§ Work to complete:
Among the lines of data below, reproduce only those from the one with "PET-OMat-S (machine-learned potential) run on AuCuNi₂Sn₈" through the one with "DFT (r2SCAN) run", exactly as they stand, both ends included.

━━━━━ Data shown ━━━━━

Computed values

## TiPt6Pd (P4/mmm, tetragonal), P = 15 GPa
PBEsol results
volume: 14.1 Å^3/atom

## SrN6 (Fddd, orthorhombic)
PBEsol results
ΔH_f: -0.27 eV per atom
experiment: formation enthalpy 0.013 eV/atom (298 K)

## Ba2CuO3 (Immm, orthorhombic)
mBEEF results
ΔH_f: -2.21 eV per atom

## Mg7S3SeTe3 (R3m, rhombohedral)
HSE06 results
theoretical E_g: 2.20 eV

## Pt (Fm-3m), +2% uniaxial strain along [001]
HSE06 results
theoretical E_g: 0.00 eV
experiment: unstrained Pt (Fm-3m): band gap 0 eV (a metal, no gap)

## Sr4Au4As3P (Imm2, orthorhombic)
HSE06 results
theoretical E_g: 0.63 eV

## NbNiSi (P6_3mc, hexagonal)
SOGGA results
ΔH_f: -0.68 eV per atom

## LiNaAlGaS4 (I-4, tetragonal)
revTPSS results
hole conductivity effective mass (directional harmonic mean): 0.726 m0
mixing energy relative to LiNaAl2S4 and LiNaGa2S4 in the I-4 structure: 1.830 meV atom⁻¹

## BaSrZn4 (P6/mmm)
r2SCAN results
ρ_ph(300 K) in the ab plane: 31.05 μΩ cm
c-axis resistivity due to electron-phonon scattering at room temperature: 81.26 μΩ cm
λ: 0.737
electron MFP at room temperature: 4.237 nm

## GeSi5C6 (P-4m2, tetragonal)
r2SCAN results
lowest optical-branch frequency at the BZ center (negative for an imaginary mode): 170.8 cm⁻¹
mean κ_lat (T = 300 K): 203.3 W m-1 K-1
basal-plane (⊥ c) lattice thermal conductivity at room temperature: 245.4 W m-1 K-1
κ_l,avg (300 K, no isotope scattering): 256.7 W m-1 K-1

## Al3BNP3 (Cm, monoclinic)
HSE06 results
remark: without LO-TO splitting
top zone-centre optical mode: 725 cm⁻¹

## In2GaAl3As6 (C222)
PET-MAD-S 1.6 (machine-learned potential) results
mean κ_lat (T = 300 K): 19.98 W m-1 K-1
κ_l,avg (300 K, no isotope scattering): 20.07 W m-1 K-1

## Hf2CSi (P6_3/mmc, hexagonal)
HSE06 results
electronic DOS in a window of about ±0.2 eV centered on the Fermi energy: 0.255 states/eV per atom
G_H: 118.0 GPa
polycrystalline Young's modulus (Hill): 288.1 GPa
C11: 311.0 GPa
C12: 77.41 GPa
C13: 113.2 GPa

## PbB2ZrS5O (P1, triclinic)
r2SCAN results
ΔH_f: -1.16 eV per atom

## NiTa7 (P4/mmm, tetragonal), same cell size and shape as TiTa7
PBEsol results
remark: without LO-TO splitting
top zone-centre optical mode: 178 cm⁻¹

## ZnMg3SeS3 (Pmm2)
r2SCAN results
ΔH_f: -1.44 eV per atom

## NaCaLaF6 (P3), -2% biaxial strain in the (0001) plane
vdW-DF3-opt1 results
volume: 12.8 Å^3/atom

## FrRb3Br4 (Cmmm, orthorhombic)
HSE06 results
volume: 45.1 Å^3/atom

## BeCd3S2Te2 (Cm)
PBEsol results
ΔH_f: -0.48 eV per atom

## Mg2SnGeN4 (I-4, tetragonal)
AK13 results
effective mass of electrons: 0.29 m0

## Sc4P3Se (Pm-3m, cubic)
HSE06 results
lowest optical-branch frequency at the BZ center (negative for an imaginary mode): 121.9 cm⁻¹

## As2SO (P-1, triclinic)
HSE06+D3(BJ) results
remark: doubtful: it includes the strain energy of another functional's geometry
mixing energy relative to AsS and AsO in the C2/m structure: 30.96 meV atom⁻¹

## YSc2AlN4 (Pmmm, orthorhombic)
r2SCAN results
lowest optical-branch frequency at the BZ center (negative for an imaginary mode): -195.6 cm⁻¹

## MoZn7 (Fm-3m, cubic)
r2SCAN results
λ: 0.279
electron MFP at room temperature: 10.66 nm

DFT results

- Ti3WO8 (space group Immm, No. 71): SevenNet-l3i5 (machine-learned potential) V/N 11.1 Å^3/atom
- Ca4TiN4 (space group P-1, No. 2): r²SCAN V/N 15.7 Å^3/atom; vs experiment: volume = 15.77 Å³/atom (diffraction)
- Al3PAs2 (space group I-4m2, No. 119): SG4 V/N 21.9 Å^3/atom
- Zn3Al (space group Pm-3m, No. 221): PET-OMat-S (machine-learned potential) V/N 15.4 Å^3/atom
- Ga2AlAs3 (space group I-4m2, No. 119): N12 V/N 22.4 Å^3/atom
- BaGa (space group R-3m): r²SCAN V/N 39.4 Å^3/atom
- ordered HgSn0.5Ge0.5P2 (space group I-4, No. 82): PET-OMat-S (machine-learned potential) V/N 24.8 Å^3/atom
- WRh2 (space group Cmcm): HSE06 V/N 14.1 Å^3/atom
- SrHfPt2 (space group Cmmm, No. 65): r²SCAN V/N 21.4 Å^3/atom
- Zr2SiAsTe2 (space group P-4m2), +0.75% biaxial strain in the (001) plane: BEEF-vdW V/N 24.4 Å^3/atom
- ordered Sn0.5Ge0.5 (space group P3m1, No. 156): vdW-DF3-opt1 V/N 29.0 Å^3/atom
- Ru3Al5 (space group P-6m2, No. 187): r²SCAN V/N 14.5 Å^3/atom
- Cs2PtI2Br2 (space group Pmm2, No. 25): LAK V/N 46.6 Å^3/atom
- AuCdAlS3 (space group Cm): r2SCAN+SOC V/N 22.4 Å^3/atom
- Sn5Si2C (space group P3m1), at 8 GPa: GFN1-xTB (tight binding) V/N 22.3 Å^3/atom
- Ti4GaSn (space group C2/m): HSE12s V/N 17.0 Å^3/atom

DFT results

PBEsol on HSE06 bands + SOC predicts that Ga2AlPAs2 in P3m1 (at 4 GPa) has an electron mobility at 300 K (mean over directions) of 324.8 cm²/(V s), an electron mobility at 300 K (in the basal plane) of 336.7 cm²/(V s), an electron mobility at 300 K (along c) of 300.9 cm²/(V s), a hole mobility at 300 K (mean over directions) of 574.6 cm²/(V s), a hole mobility at 300 K (in the basal plane) of 783.9 cm²/(V s) and a hole mobility at 300 K (along c) of 156.0 cm²/(V s).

DFT results

HfNb$_3$O$_8$ in Pmm2 by DFT (PBE) => atomic volume 11 Å3/atom
HfNiGeSi in Pmn2$_1$ by SevenNet-0 (machine-learned potential) (remark: doubtful: it relaxed to a cell whose proportions differ from the given one's by over 8%) => atomic volume 16 Å3/atom
rhombohedral silver aluminum platinum oxide AgAlPt3O8 in #160, +2% equibiaxial strain in (0001) by MACE-MPA-0+D3(BJ) (machine-learned potential) => atomic volume 12 Å3/atom
TaOSe in Cmmm by r2SCAN meta-GGA => atomic volume 16 Å3/atom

Simulation summary

HISS predicts that HgZn3S2Se2 (space group #35) has a hole effective mass (harmonic mean over directions) of 0.350 mₑ, a shear modulus (VRH average) of 28.94 GPa, a Hill Young's modulus EH of 76.38 GPa, a Poisson's ratio νH in the Hill approximation of 0.320, a speed of sound (longitudinal, polycrystalline) of 4.370 km/s and a shear sound speed (polycrystalline) of 2.251 km/s.
PBEsol predicts that CsLiS (space group P-6m2) (remark: doubtful) has a hole effective mass (harmonic mean over directions) of 1.393 mₑ.
LDA gives CsKRbLaI6 (space group #146) a hole effective mass (harmonic mean over directions) of 5.543 mₑ, a shear modulus (VRH average) of 2.54 GPa, a Hill Young's modulus EH of 6.97 GPa, an elastic constant C11 of 12.79 GPa, an elastic constant C12 of 8.77 GPa and an elastic constant C13 of 6.71 GPa.
r²SCAN+D3(BJ) gives Ir4SeS3F4 (space group R3m) a hole effective mass (harmonic mean over directions) of 1.010 mₑ, a maximum zone-centre phonon frequency ω_max of the modelled cell of 462.3 1/cm and an energy relative to the composition-weighted average of IrSF and IrSeF in their R3m forms of 0.089 meV atom⁻¹.
rMGGAC gives Ba2AuAlO4 (space group #123) (remark: doubtful) a hole effective mass (harmonic mean over directions) of 1.402 mₑ.
LDA gives Rb2PoCl6 (space group Fm-3m) a hole effective mass (harmonic mean over directions) of 1.566 mₑ, a shear modulus (VRH average) of 9.97 GPa, a Hill Young's modulus EH of 26.26 GPa, an elastic constant C11 of 33.76 GPa and an elastic constant C12 of 19.02 GPa.
TASK predicts that AlAsO4 (aluminum orthoarsenate) (space group #227) has a hole effective mass (harmonic mean over directions) of 2.547 mₑ.
rev-vdW-DF2 gives BaHfS3 (barium hafnium sulfide) (space group #12) a hole effective mass (harmonic mean over directions) of 0.450 mₑ.
r²SCAN-L gives AgAuZnSiSe4 (space group #82) (remark: doubtful: the gap is so narrow that the bands may be inverted) a hole effective mass (harmonic mean over directions) of 0.783 mₑ.
PBEsol gives Mg5HgO6 (space group #10) a hole effective mass (harmonic mean over directions) of 1.097 mₑ, a shear modulus (VRH average) of 79.11 GPa, a Hill Young's modulus EH of 202.3 GPa, a Poisson's ratio νH in the Hill approximation of 0.279 and a speed of sound (longitudinal, polycrystalline) of 6.764 km/s.
r²SCAN+rVV10 predicts that CaAu2F8 (space group #12) (remark: doubtful) has a hole effective mass (harmonic mean over directions) of 4.754 mₑ.
LDA predicts that AuAlS2 (space group #49) has a hole effective mass (harmonic mean over directions) of 0.285 mₑ.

Simulation summary

DFT (LDA) run on cubic trisodium antimonide, uniaxial strain ∥ [001]: -0.5% finished: volume = 24.4 Å³ per atom [experimental value: unstrained Na3Sb (P63/mmc): volume 29.48 Å³/atom (diffraction)]
DFT (LDA) run on scheelite-type barium tungsten oxide [I4₁/a], +3% equibiaxial strain in (001) finished: volume = 16.2 Å³ per atom
DFT-PBEsol run on C₄Hf₃Zr [P4/mmm] finished: volume = 12.3 Å³ per atom
DFT-PBEsol run on LaNaPbSeTe₂ [Cmcm] finished: volume = 30.2 Å³ per atom
DFT-PBEsol run on NiSiTa [F4̄3m], at 10 GPa finished: volume = 14.1 Å³ per atom
DFT-PBEsol run on Al₆AsP₅ [C222], uniaxial strain ∥ [010]: +0.8% finished: volume = 21.0 Å³ per atom
GAM run on Ag2ZnPbSe4 [I-4] finished: volume = 30.2 Å³ per atom
DFT-PBEsol run on Au₂MgSc [P6₃/mmc] finished: volume = 18.9 Å³ per atom
rVV10 run on Mn₅SbTe₂ [I4/mmm] finished: volume = 18.9 Å³ per atom
AM05 run on Ge3Si [P3m1], -1% biaxial strain in the (0001) plane finished: volume = 21.9 Å³ per atom
hybrid DFT (HSE06) run on PtTa₄ [C2/m] finished: volume = 17.3 Å³ per atom
r2SCAN+D3(BJ)-ATM run on Al₃Ru [P4₂/mnm] finished: volume = 17.1 Å³ per atom
hybrid DFT (HSE06) run on SrMgHgN2 [I4mm] finished: volume = 17.3 Å³ per atom
DFT-PBEsol run on GeHfY [P4/nmm] finished: volume = 22.1 Å³ per atom
Stillinger-Weber (force field) run on S₂TeZn₃ [P3m1], -1.5% equibiaxial strain in (0001) finished: volume = 22.6 Å³ per atom
HISS run on F₆GeMn [P1̄] finished: volume = 13.9 Å³ per atom
SevenNet-l3i5 (machine-learned potential) run on AsBi₂SSe [C2/m] finished: volume = 28.9 Å³ per atom
MACE-MPA-0+D3(BJ) (machine-learned potential) run on In3Ga5P2As6 [R3m] finished: volume = 24.3 Å³ per atom
PET-OMAD-S+D3(BJ) (machine-learned potential) run on AlAs₂B [P4̄m2], +1% equibiaxial strain in (001) finished: volume = 17.8 Å³ per atom
DFT-PBEsol run on FrTe₂Y [P6₃/mmc] finished: volume = 38.5 Å³ per atom
PET-OMAD-S (machine-learned potential) run on Mg₂SeTe [R3̄m], -2.4% equibiaxial strain in (0001) finished: volume = 22.2 Å³ per atom
PET-MAD-S 1.6 (machine-learned potential) run on CdCu₄Sc [F4̄3m], +1.2% equibiaxial strain in (110) finished: volume = 14.4 Å³ per atom
PET-OMat-S (machine-learned potential) run on AuCuNi₂Sn₈ [I4/mmm] finished: volume = 22.7 Å³ per atom
PET-OMat-S (machine-learned potential) run on β-tin Ge [I41/amd] finished: volume = 19.3 Å³ per atom [experimental value: Ge (Fd-3m): volume 22.64 Å³/atom (298 K, diffraction)]
SG4 run on Au₃Cu₂La [P6/mmm] finished: volume = 18.3 Å³ per atom
OFR2 run on CaCs₂S₂ [Ibam] finished: volume = 36.5 Å³ per atom
DFT (r2SCAN) run on Ta4ZrNb [P2/m] finished: volume = 18.8 Å³ per atom
rev-vdW-DF2 run on CuPt₇ [Fm3̄m] finished: volume = 15.0 Å³ per atom [experimental value: volume 14.77 Å³/atom (diffraction)]
hybrid DFT (HSE06) run on cubic indium mononitride, +1.6% equibiaxial strain in (001) finished: volume = 15.7 Å³ per atom [experimental value: unstrained InN (P63mc): volume 15.39 Å³/atom (diffraction)]
PET-OMat-S (machine-learned potential) run on dimanganese phosphide (Mn₂P) [I4/mcm] finished: volume = 11.0 Å³ per atom [experimental value: Mn2P (P-62m): volume 12.26 Å³/atom (diffraction)]
DFT-PBEsol run on Si7C [I-42m], at 2.5 GPa finished: volume = 16.7 Å³ per atom
hybrid DFT (HSE06) run on GeO₄Sr₃ [Amm2] finished: volume = 16.3 Å³ per atom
| crystal | space group | system | theory | remark | result |
|---|---|---|---|---|---|
| La5V3O7S6 | #59 | (001) surface, outermost layer S, subsurface 2 La | r²SCAN | - | S surface-atom displacement along the outward normal, referenced to the slab center 0.08 angstrom |
| Zr5CuBi3 | P63/mcm | (0001) surface, ending in half a plane of Zr2Cu over Zr3Bi3 | r²SCAN | - | isotropic surface stress f (tensile positive) 1.8 N/m |
| Pt2Si2.25Sn0.75 | #194 | configurationally random alloy | r²SCAN | The cell didn't keep the structure that is given, since its atoms lie 0.34 Å (rms) from their sites, so its values are those of a distorted form | formation energy per atom -0.48 eV/atom |
| Sc2V3O8 | #2 | (01-1) surface, outermost layer O, subsurface O and ScV | r²SCAN+U | - | E − E_VBM of occupied surface states 0.47 eV; isotropic surface stress f (tensile positive) 1.8 N/m |
| Cu2MgO4 | #88 | C_O center, chemical potentials set by the host's decomposition products | r²SCAN with HSE06 band edges | further charges may be stable | ΔHf (EF = E_VBM + Eg/2) 7.41 eV |
| ordered Hg0.25Cd0.75Cl2 | #166 | v_Cd center | r²SCAN+rVV10 with HSE06 band edges | - | no-phonon line energy for electron trapping by the defect in charge state -1 1.88 eV; reorganization energy for electron capture by the q = -1 defect 1.68 eV; ⟨ħω⟩ (e⁻ capture, initial q = -1) 23 meV; lower bound on the Huang–Rhys factor S for electron capture in charge state -1 71.6; classical nonradiative multiphonon (NMP) barrier for electron capture in charge state -1 0.01 eV |
| GaMoO4 | #109 | (310) surface, outermost layer 2 O, subsurface GaMo, from the bulk band edges | r²SCAN+U | - | E_vac − E_VBM 6.84 eV |
| brucite-type nickel hydroxide | - | (10-10) surface, outermost layer OH, subsurface Ni | r²SCAN+U+rVV10 | - | E − E_VBM of occupied surface states 0.14 eV; empty surface state depth below EC 0.80 eV; isotropic surface stress f (tensile positive) 1.0 N/m |
| BeZnSn2As4 | I-42m | (110) surface, ending in half a plane of As over BeZnAs2, from the bulk band edges | HSE | - | E_vac − E_VBM 5.35 eV |
| zinc-blende ZnTe | - | Al_Zn–v_Te center | HSE | Al_Zn–v_Te can rearrange into a lower defect; shallow levels aren't counted | highest stable charge state 3 e |
| Rb2LiDyBr6 | #225 | (100) surface, outermost layer half a plane of Rb2Br2, subsurface LiDyBr4, from the bulk band edges | HSE | 4f levels left out | E_vac − E_VBM 6.66 eV |
| K2SeBr6 | P4/mnc | (100) surface, ending in half a plane of Br over half a plane of Br and K2SeBr2 | r²SCAN+rVV10 | - | surface energy 0.19 J/m² |
| V2Te3 | #12 | (20-1) surface, outermost layer Te, subsurface Te and Te, from the bulk band edges | r²SCAN+rVV10 | - | E_vac − E_VBM 5.01 eV |
| ThNiSn | F-43m | (110) surface, ending in ThNiSn over ThNiSn, from the bulk band edges | r²SCAN | - | electron affinity χ 3.32 eV |
| DyFeC2 | #38 | silicon dissolved at low concentration | r²SCAN | it replaces Fe; with a chemical potential of 0.0 eV for the replaced atom | ΔH_sol (elemental solute reference) 0.98 eV |
| Al2MoO6 | #136 | F_O center, Wyckoff position 4f (0.3, 0.3, 0), growth conditions most favorable for the defect | r²SCAN with HSE06 band edges | further charges may be stable; Its formation energy is below zero at every Fermi level, so either the crystal takes up this defect in bulk, or a competing phase that would limit it isn't listed | ΔHf (EF = E_VBM + Eg/2) -0.93 eV |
{"formula": "orthorhombic Ba2LaCu3O7 (La-123)", "sg": "Pmmm", "case": "uniaxially strained by +3% along [001], zero transverse strain", "xc": "PBE+D3(BJ)", "remark": "doubtful", "D(E) averaged from about 0.4 eV below to about 0.4 eV above EF [states/eV per atom]": 0.352}
{"formula": "rhombohedral SrSi2 (strontium disilicide)", "sg": "R-3m", "xc": "DFT-PBEsol", "atomic volume [Å3/atom]": 23.5, "observed": "SrSi2 (P4332): volume = 23.04 Å³/atom (diffraction)"}
{"formula": "Rb2AgInCl6 double perovskite", "sg": "Fm-3m", "case": "biaxial ε∥ = -0.5%, (001) plane", "xc": "DFT-PBEsol", "atomic volume [Å3/atom]": 27.2}
{"formula": "Pb3BPO3", "sg": "P63/mmc", "xc": "SevenNet-0 (machine-learned potential)", "ΔHf [eV/atom]": -1.15}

With SOGGA, we obtain for Hg3Al3S3IBr2 (space group P31m) an energy of formation of -0.68 eV/atom. Calculations on Sc3PtZn3Si2 (space group P-62m) with r²SCAN yield a lattice constant a of 6.571 Å, a lattice constant c of 4.045 Å, a density of 6.392 g/cm³ and a mean distance to the nearest neighbour of 2.602 Å.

compound; symmetry; case; theory; result
Ge₃O₄; Pbam; (010) slab, 8.4 Å film; r2SCAN; surface energy per unit area 0.41 J m-2
Cu₈Ge; I4/mmm; (110) slab, 10.7 Å film; mBEEF; density of states within about 0.2 eV of the Fermi energy 0.309 states/eV per atom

Calculated properties

formula, space group, case, method, remark, cell volume per atom [Å³/atom], experimental value
monoclinic BiGaO3, No. 8, -, r2SCAN-L, -, 13.2, -
hexagonal Ge2Hf, No. 180, -, SevenNet-0 (machine-learned potential), -, 17.8, Ge2Hf (Cmcm): volume = 18.03 Å³/atom (diffraction)
TaWV2Ge2, P4mm, -, optB88-vdW, -, 15.2, -
rhombohedral IrPt3Rh4, No. 166, -, PET-OMat-S (machine-learned potential), -, 14.7, -
tetragonal BaCa2OP2Sr, No. 107, -, LDA, -, 23.2, -
TaAu, Cmme, -, LDA, -, 16.9, -
Mg2Zn4TeSSe4, C2/m, -, PET-MAD-S 1.6 (machine-learned potential), -, 19.9, -
orthorhombic Nb2P4TaW, No. 42, -, PET-OMat-S (machine-learned potential), -, 15.7, -
tetragonal SeTa2, No. 129, -, rVV10, -, 19.8, volume = 18.67 Å³/atom (diffraction)
tetragonal BiF2Sr2, No. 139, -, r²SCAN, -, 23.8, -
trigonal Se, No. 152, -0.75% uniaxial strain along [1-100], r2SCAN+D3(BJ), doubtful: it relaxed to a cell whose proportions differ from the given one's by over 8%, 27.0, unstrained Se (P3221): volume = 27.10 Å³/atom (diffraction)
Ti2Co, I4/mmm, at 2 GPa, OFR2, -, 13.8, Ti2Co (Fd-3m) at ambient pressure: volume = 12.70 Å³/atom (diffraction)
orthorhombic CdIn3Rh2, No. 69, -, GGA-PBEsol, -, 20.6, -
monoclinic HgMnSeTe, No. 8, -, HISS, -, 30.4, -
hexagonal RuTe2Ti6, No. 189, -, PET-OMat-S (machine-learned potential), -, 18.0, -
cubic AuCuSn, No. 216, -, GGA-PBEsol, -, 19.7, -
Ag2CdSiSSe3, Cm, -, HSE12, -, 24.9, -
orthorhombic AlHfIn3V2, No. 42, -, HSE, -, 18.2, -
cubic B3InN4, No. 215, at 3 GPa, LAK, -, 8.2, -
LiF, P63/mmc, -, WC, -, 9.5, LiF (Fm-3m): volume = 8.17 Å³/atom (diffraction)
tetragonal Ba2CuO4PdSe2Sr2, No. 119, -, HSE, -, 19.4, -
MgCd4S2Se3, R3m, -4.5% uniaxial strain along [0001], Hartree-Fock, -, 28.3, -
tetragonal AlGa2Sb3, No. 119, +3.6% uniaxial strain along [100], PET-OMat-S (machine-learned potential), -, 30.7, -
tetragonal AcCuOTe, No. 129, -, HISS, -, 21.9, -
monoclinic BeSSe5Zn5, No. 6, at 0.5 GPa, PET-MAD-S 1.6+D3(BJ) (machine-learned potential), -, 20.7, -
monoclinic CCa2GeOs2Si, No. 8, -, SCAN+rVV10, -, 17.5, -
HfIr3, Pm-3m, -, r²SCAN, -, 15.3, volume = 15.23 Å³/atom (diffraction)
monoclinic HgMgO3Zn, No. 10, -, GGA-PBEsol, -, 11.9, -
monoclinic HfO6SnSr2, No. 12, -, MACE-MPA-0 (machine-learned potential), -, 13.8, -
6H-SiC, P63mc, +2.4% biaxial strain in the (0001) plane, PET-OMat-S (machine-learned potential), -, 11.0, "unstrained SiC (6-layer polytype, P63mc): volume = 10.36 Å³/atom (diffraction)"
tetragonal AlAu2Ti, No. 123, -, optB86b-vdW, -, 16.5, -
tetragonal C4Hf3Zr, No. 139, -, GGA-PBEsol, -, 12.3, -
{"formula": "amorphous InGaZnO4", "case": "Zn atom (neighbours O at 1.91, 1.98 and 2.01 Å; H at 1.74 Å; nearest metal Ga at 2.91 Å; 1.74 Å from the defect) at an O vacancy holding two H (charge +2; as one H on metal and a hydroxyl; the missing O was bonded to 2 In, 1 Ga and 1 Zn; nearest metals In at 2.0 Å, Zn at 2.1 Å, Ga at 2.3 Å, In at 2.8 Å and Zn at 3.2 Å)", "xc": "HSE06 ΔSCF on r2SCAN geometries", "remark": "not checked against measurements; a learned potential made the glass; without the cell's charged background, about 0.2 eV higher per unit of positive charge", "core-level Zn 2p binding-energy shift (relative to its element's mean in the defect-free film) [eV]": 0.44}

━━━━━

§ Answer space:
PET-OMat-S (machine-learned potential) run on AuCuNi₂Sn₈ [I4/mmm] finished: volume = 22.7 Å³ per atom
PET-OMat-S (machine-learned potential) run on β-tin Ge [I41/amd] finished: volume = 19.3 Å³ per atom [experimental value: Ge (Fd-3m): volume 22.64 Å³/atom (298 K, diffraction)]
SG4 run on Au₃Cu₂La [P6/mmm] finished: volume = 18.3 Å³ per atom
OFR2 run on CaCs₂S₂ [Ibam] finished: volume = 36.5 Å³ per atom
DFT (r2SCAN) run on Ta4ZrNb [P2/m] finished: volume = 18.8 Å³ per atom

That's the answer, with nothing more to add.